World Cup victory has roots in 1970s civil rights law

Jake Webster

The United States Women’s National Team (USWNT) won the FIFA Women’s World Cup Sunday with a 2-0 victory over the Netherlands in Lyon, France, but part of the pathway to that victory began in Congress in 1972.

Then-Rep. Patsy Mink, D-Hawaii, co-authored alongside then-Sen. Birch Bayh, D-Ind., Title IX, later renamed the Patsy T. Mink Equal Opportunity in Education Act.

“No person in the United States shall, on the basis of sex, be excluded from participation in, be denied the benefits of, or be subjected to discrimination under any educational program or activity receiving Federal financial assistance,” Title IX says.

The act ended the ability of federally funded schools, colleges and universities to discriminate on the basis of sex, and that discrimination extended to sports.

Title IX requires schools do not discriminate on the basis of sex with regards to participation opportunities, athletics scholarships and treatment of men’s and women’s teams.

Around the time Title IX was passed, there were only about 700 girls compared to 78,000 boys playing soccer at the high school level in the United States. Today, there are hundreds of thousands of girls playing soccer at the high school level, in part because of the equal treatment Title IX forced upon federally funded schools.

Rep.

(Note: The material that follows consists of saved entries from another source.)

-14.3], [-4.029, -5.81, -14.184], [-8.082, -2.832, -13.591], [-1.396, -0.089, -13.691], [-2.576, -2.132, -13.203], [-4.875, -0.169, -12.836], [-9.607, -4.846, -12.752], [-7.473, -5.938, -12.698], [-3.979, -3.878, -12.345], [-6.323, -4.005, -12.326], [-0.048, -0.05, -11.641], [-6.43, -7.761, -11.566], [-6.253, -1.795, -11.528], [-3.813, -1.93, -10.702], [-3.844, -5.686, -10.564], [-7.823, -5.382, -10.258], [-7.981, -2.847, -10.078], [-5.979, -1.954, -9.07], [-5.783, -5.842, -9.055], [-9.84, -5.853, -9.027], [-2.079, -2.03, -8.988], [-5.906, 0.0, -7.682], [-5.868, -7.832, -7.682], [-5.796, -3.906, -7.641], [-9.835, -3.954, -7.556], [-3.925, -7.846, -6.255], [-7.848, -7.842, -6.28], [-7.804, -3.916, -6.257], [-3.92, -3.922, -6.185], [-3.921, -5.881, -4.852], [-7.841, -5.881, -4.852], [-7.841, -1.96, -4.852], [-3.921, -1.96, -4.852], [-5.881, -1.96, -3.465], [-1.96, -1.96, -3.465], [-5.881, -5.881, -3.465], [-9.802, -5.881, -3.465], [-9.802, -7.841, -2.079], [-5.881, -7.841, -2.079], [-5.881, -3.921, -2.079], [-1.96, -3.921, -2.079], [-3.921, -3.921, -0.693], [-7.841, -3.921, -0.693], [0.0, 0.0, -0.693], [-3.921, 0.0, -0.693], [-3.921, -1.96, 0.693], [-7.841, -1.96, 0.693], [-3.921, -5.881, 0.693], [-7.841, -5.881, 0.693], [-9.802, -5.881, 2.079], [-5.881, -5.881, 2.079], [-5.881, -1.96, 2.079], [-1.96, -1.96, 2.079], [-1.96, -3.921, 3.465], [-5.881, -3.921, 3.465], [-9.802, -7.841, 3.465], [-5.881, -7.841, 3.465], [-7.841, -7.841, 4.852], [-3.921, -7.841, 4.852], [-3.921, -3.921, 4.852], [-7.841, -3.921, 4.852], [-7.809, -5.856, 6.173], [-3.903, -5.915, 6.243], [-3.9, -1.962, 6.229], [-7.896, -1.931, 6.336], [-5.897, -5.941, 7.598], [-9.731, -5.907, 7.56], [-5.831, -1.837, 7.634], [-2.077, -1.922, 7.8], [-5.951, -3.898, 8.839], [-2.236, -4.069, 9.034], [-9.062, -7.761, 8.962], [-6.326, -7.724, 9.201], [-7.975, -3.573, 10.075], [-3.775, -4.885, 10.842], [-10.455, -7.672, 10.915], [-5.229, -2.224, 11.034], [-4.896, -7.112, 11.274], [-6.081, -4.459, 11.375], [-7.531, -1.903, 11.69], [-7.766, -6.202, 12.214], [-2.526, -1.063, 12.19], [-9.174, -3.779, 12.336], [-3.768, -3.237, 12.654], [-10.385, -5.934, 12.61], [-5.027, -0.572, 12.722], [-5.466, -5.493, 13.582], [-0.284, -0.198, 13.616], [-6.828, -3.018, 13.73], [-8.334, -5.031, 14.525], [-6.85, -7.552, 14.416], [-1.616, -2.322, 14.399], [-9.612, -7.151, 14.942], [-3.034, -4.462, 14.899], [-4.341, -1.857, 14.917], [-4.323, -6.523, 15.633], [-5.672, -3.953, 15.702], [-7.012, -1.333, 15.732], [-7.057, -6.026, 16.459], [-8.35, -3.434, 16.473], [-1.803, -0.765, 16.435], [-9.752, -5.548, 17.118], [-3.154, -2.91, 16.983], [-4.513, -0.31, 17.054], [-4.51, -5.025, 17.736], [-5.825, -2.422, 17.746], [-11.086, -7.641, 17.754], [-7.172, -4.489, 18.564], [-8.541, -1.907, 18.507], [-5.898, -7.08, 18.457], [-9.832, -4.02, 19.134], [-3.289, -1.359, 19.058], [-8.543, -6.59, 19.137], [-4.572, -3.464, 19.739], [-5.926, -0.86, 19.78], [-11.204, -6.074, 19.778]]}}], "notes_on_the_results": {"notes": ["at hole barriers under 0.13 eV the Fermi level is inside r²SCAN's own valence band, whose holes may hold the barrier up", "in 3 of its 4 cells the two crystals have mixed, so the interface isn't abrupt: the barrier there is that of the mixed layer found, and not of the contact's own crystal and face, and the interface energy includes the heat of that reaction, as far as this thin cell and short search let it go", "the search could add or remove atoms at the chemical potentials given, as if from a reservoir, and the interface energy includes what that gained; had the two crystals been their only source, with pure elements left over, the same cells would give 0.57 J/m², or less if those elements reacted in turn"]}, "run_times": ["structure search with the learned potential PET-MAD, 4 runs (123 to 176 atoms): 636 to 1,205 s each on 16 vCPUs (AMD EPYC).", "r²SCAN relaxation in our DFT code, 4 runs (123 to 176 atoms): 121 to 685 s each on 16 vCPUs (AMD EPYC, Intel Xeon).", "r²SCAN single point in our DFT code (159 atoms): 993 s on 16 vCPUs (AMD EPYC).", "r²SCAN single point in our DFT code, 2 runs (160 to 176 atoms): 206 to 356 s each on 60 vCPUs (Intel Xeon).", "r²SCAN single point in our DFT code (123 atoms): 136 s on 16 vCPUs (AMD EPYC)."]}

[-8.851, 12.802, 16.81], [-11.644, 13.732, 16.833], [-6.672, 14.98, 16.811], [-9.465, 15.913, 16.831], [0.808, 3.77, 16.85], [-2.004, 4.713, 16.849], [-1.372, 1.59, 16.849], [0.178, 6.888, 16.845], [-2.627, 7.828, 16.834], [-5.431, 8.762, 16.82], [-4.806, 5.648, 16.834], [-3.253, 10.941, 16.819], [-6.52, 10.144, 19.11], [-4.342, 12.323, 19.11], [-7.138, 13.251, 19.111], [-9.936, 14.184, 19.119], [-9.318, 11.074, 19.11], [-12.115, 12.0, 19.12], [2.522, 4.22, 19.129], [-0.288, 5.157, 19.131], [0.338, 2.037, 19.131], [-2.468, 2.977, 19.13], [-0.914, 8.274, 19.124], [-3.718, 9.209, 19.116], [-3.092, 6.096, 19.126], [-5.896, 7.036, 19.116], [-8.228, 9.694, 21.409], [-6.049, 11.872, 21.408], [-8.851, 12.805, 21.412], [-11.651, 13.737, 21.416], [-6.671, 14.983, 21.412], [-9.472, 15.917, 21.416], [0.802, 3.775, 21.418], [-2.0, 4.71, 21.416], [-1.377, 1.596, 21.417], [0.179, 6.889, 21.416], [-2.623, 7.824, 21.412], [-5.426, 8.759, 21.408], [-4.802, 5.646, 21.411], [-3.247, 10.938, 21.409], [-7.094, 8.332, 22.482], [-4.915, 10.51, 22.483], [-7.717, 11.444, 22.484], [-10.518, 12.376, 22.489], [-5.538, 13.623, 22.485], [-8.339, 14.555, 22.488], [1.935, 2.413, 22.492], [-0.866, 3.348, 22.491], [-0.244, 0.234, 22.492], [1.313, 5.526, 22.491], [-1.489, 6.461, 22.488], [-4.292, 7.397, 22.484], [-3.668, 4.282, 22.488], [-2.113, 9.576, 22.484], [-6.576, 10.103, 23.781], [-4.397, 12.282, 23.78], [-7.198, 13.214, 23.784], [-9.999, 14.147, 23.789], [-9.378, 11.035, 23.784], [-12.178, 11.968, 23.788], [2.454, 4.184, 23.79], [-0.348, 5.117, 23.788], [0.275, 2.005, 23.79], [-2.527, 2.938, 23.788], [-0.971, 8.232, 23.784], [-3.773, 9.167, 23.781], [-3.15, 6.053, 23.784], [-5.953, 6.988, 23.78], [-8.237, 9.695, 25.079], [-6.058, 11.874, 25.079], [-8.86, 12.807, 25.083], [-11.66, 13.738, 25.088], [-6.68, 14.986, 25.084], [-9.481, 15.917, 25.088], [0.794, 3.774, 25.088], [-2.007, 4.708, 25.083], [-1.386, 1.595, 25.087], [0.172, 6.887, 25.083], [-2.631, 7.824, 25.078], [-5.434, 8.76, 25.076], [-4.81, 5.644, 25.078], [-3.255, 10.939, 25.076], [-7.102, 8.333, 26.151], [-4.923, 10.512, 26.15], [-7.725, 11.446, 26.155], [-10.527, 12.377, 26.161], [-5.546, 13.625, 26.156], [-8.348, 14.556, 26.161], [1.926, 2.413, 26.165], [-0.874, 3.345, 26.161], [-0.253, 0.234, 26.164], [1.304, 5.524, 26.161], [-1.497, 6.46, 26.155], [-4.3, 7.396, 26.151], [-3.676, 4.28, 26.156], [-2.12, 9.576, 26.151], [-6.642, 10.077, 28.438], [-4.463, 12.253, 28.436], [-7.265, 13.186, 28.452], [-10.061, 14.103, 28.469], [-9.446, 11.01, 28.453], [-12.242, 11.928, 28.468], [2.401, 4.135, 28.47], [-0.397, 5.061, 28.454], [0.222, 1.953, 28.468], [-2.577, 2.88, 28.454], [-1.025, 8.187, 28.432], [-3.835, 9.133, 28.426], [-3.204, 6.009, 28.433], [-6.016, 6.956, 28.426], [-7.108, 8.341, 30.71], [-4.93, 10.52, 30.71], [-7.738, 11.454, 30.744], [-10.544, 12.375, 30.775], [-5.558, 13.634, 30.739], [-8.363, 14.556, 30.776], [1.925, 2.4, 30.783], [-0.865, 3.328, 30.762], [-0.254, 0.225, 30.786], [1.314, 5.511, 30.766], [-1.485, 6.455, 30.718], [-4.297, 7.398, 30.692], [-3.666, 4.274, 30.714], [-2.119, 9.577, 30.692], [-8.238, 9.698, 31.8], [-6.061, 11.876, 31.801], [-8.869, 12.802, 31.841], [-11.665, 13.731, 31.87], [-6.688, 14.981, 31.841], [-9.487, 15.907, 31.87], [0.794, 3.762, 31.852], [-1.999, 4.701, 31.801], [-1.387, 1.588, 31.856], [0.179, 6.882, 31.803], [-2.625, 7.825, 31.762], [-5.432, 8.766, 31.771], [-4.805, 5.646, 31.761], [-3.254, 10.945, 31.765]]}}], "notes_on_the_results": {"notes": ["at hole barriers under −0.03 eV the Fermi level is inside r²SCAN's own valence band, whose holes may hold the barrier up", "the search could add or remove atoms at the chemical potentials given, as if from a reservoir, and the interface energy includes what that gained; had the two crystals been their only source, with pure elements left over or the alloy's proportions shifted, the same cells would give 1.34 J/m², or less if those elements reacted in turn", "along (001) this ordered alloy is a stack of pure planes, and the search tried only three of each face's four endings, so which parent compound's layer meets the contact, and a surplus of up to a plane, may come from that limit or from only a slight preference"]}, "run_times": ["structure search with the learned potential PET-MAD, 3 runs (254 to 336 atoms): 1,095 to 1,173 s each on 16 vCPUs (AMD EPYC, Intel Xeon).", "r²SCAN relaxation in our DFT code, 2 runs (272 to 336 atoms): 536 to 624 s each on 60 vCPUs (AMD EPYC).", "r²SCAN single point in our DFT code (272 atoms): 681 s on 60 vCPUs (AMD EPYC).", "r²SCAN single point in our DFT code (336 atoms): 413 s on 60 vCPUs (AMD EPYC)."]}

atoms are 1.84 Å apart."}}], "search": {"charges_tried": [-4, -3, -2, -1, 0, 1, 2, 3, 4, 5, 6], "r2SCAN_relaxations_in_the_small_cell": 582, "r2SCAN_relaxations_in_the_main_cell": 59, "HSE06_relaxations": 27}, "host_crystal": {"lattice": "relaxed in r²SCAN", "primitive_cell_Å": ["0.0000 0.0000 2.8698", "4.4105 0.0000 0.0000", "0.0000 4.4105 0.0000"], "atoms_Å": ["Ge 0.0000 0.0000 0.0000", "Ge 2.2052 2.2052 1.4349", "O 1.3496 1.3496 0.0000", "O 3.0609 3.0609 0.0000", "O 0.8556 3.5549 1.4349", "O 3.5549 0.8556 1.4349"], "static_permittivity_in_r2SCAN_xx_yy_zz": [14.1, 14.1, 10.4], "supercells": {"small": {"atoms": 84, "nearest_image_Å": 9.7}, "main": {"atoms": 144, "nearest_image_Å": 12.3, "matrix": [[3, 0, 2], [-3, 2, 0], [-3, 0, 2]], "k_point": [0.23, -0.23, 0.25]}, "large": {"atoms": 360, "nearest_image_Å": 16.4}}}, "notes_on_the_results": {"notes_with_values_in_HSE06_unless_they_name_another_method": ["Al_Ge–N_O(+4) moves, in r²SCAN, by -0.26 eV in the large cell, so its energy isn't converged with the size.", "Al_Ge–N_O(+3) has rearranged so that the N lies 0.88 Å from a site of Ge, so its binding and levels aren't those of a plain pair on nearest sites.", "N_O(+5) is metastable: in r²SCAN the same atoms are 0.96 eV lower as another defect, which isn't counted and wasn't itself searched. There: One Ge lies between the sites, with 4 O at 1.73 to 1.83 Å and 1 N at 2.06 Å. One N lies 0.75 Å from a 6-fold site of Ge, with 2 O at 1.24 Å and 1 Ge at 2.06 Å. A 3-fold site of O is empty, 2.85 Å from the Ge and 1.83 Å from the N. Those two atoms are 2.06 Å apart.", "N_O(+5) moves, in r²SCAN, by -0.27 eV in the large cell, so its energy isn't converged with the size.", "N_O(+5) has a charge correction of 3.3 eV, so its energy is less sure.", "N_O(+5) fits a point charge poorly, so its correction may be off by 0.2 eV, by a rough estimate.", "N_O(+3) has a state in which atoms of the host have joined or left their sites, which isn't counted, whether the host or a guest holds the further holes. It would lie under the less positive charges for a Fermi level below 0.60 eV.", "N_O(+4) has a state in which atoms of the host have joined or left their sites, which isn't counted, whether the host or a guest holds the further holes. It would lie under the less positive charges for a Fermi level below 0.64 eV. The state that is given lies 0.99 eV above it.", "N_O(+5) has a state in which atoms of the host have joined or left their sites, which isn't counted, whether the host or a guest holds the further holes. It would lie under the less positive charges for a Fermi level below 0.58 eV. The state that is given lies 1.11 eV above it."]}, "run_times": ["search of many r²SCAN relaxations, four at a time, in the small cell, 13 runs (84 atoms): 769 to 2,105 s each on 16 vCPUs (AMD EPYC).", "r²SCAN relaxation, in the main cell, 65 runs: 38 to 426 s each on 8 vCPUs (AMD EPYC, Intel Xeon).", "HSE06 band edges, in the primitive cell (6 atoms): 9 s on 32 vCPUs (AMD EPYC).", "r²SCAN band edges, in the primitive cell, 2 runs (6 atoms): 5 to 11 s each on 32 vCPUs (AMD EPYC).", "HSE06 relaxation, in the main cell, 28 runs: 5 to 24 s each on one H100.", "r²SCAN relaxation, in the large cell, 5 runs: 5 to 12 s each on one H100.", "PBE0 relaxation, in the main cell, 5 runs: 5 to 8 s each on one H100.", "PBE0 band edges, in the primitive cell (6 atoms): 12 s on 32 vCPUs (AMD EPYC)."]}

Susan Davis, D-Calif., tweeted a congratulatory message to the USWNT saying “[t]he power of #TitleIX was on full display.”

Steven Bank, a law professor at the University of California at Los Angeles, is cited by the university law school’s website as a “frequent commentator on soccer law issues,” and after Sunday’s match he tweeted “Title IX was critical for women’s sports.”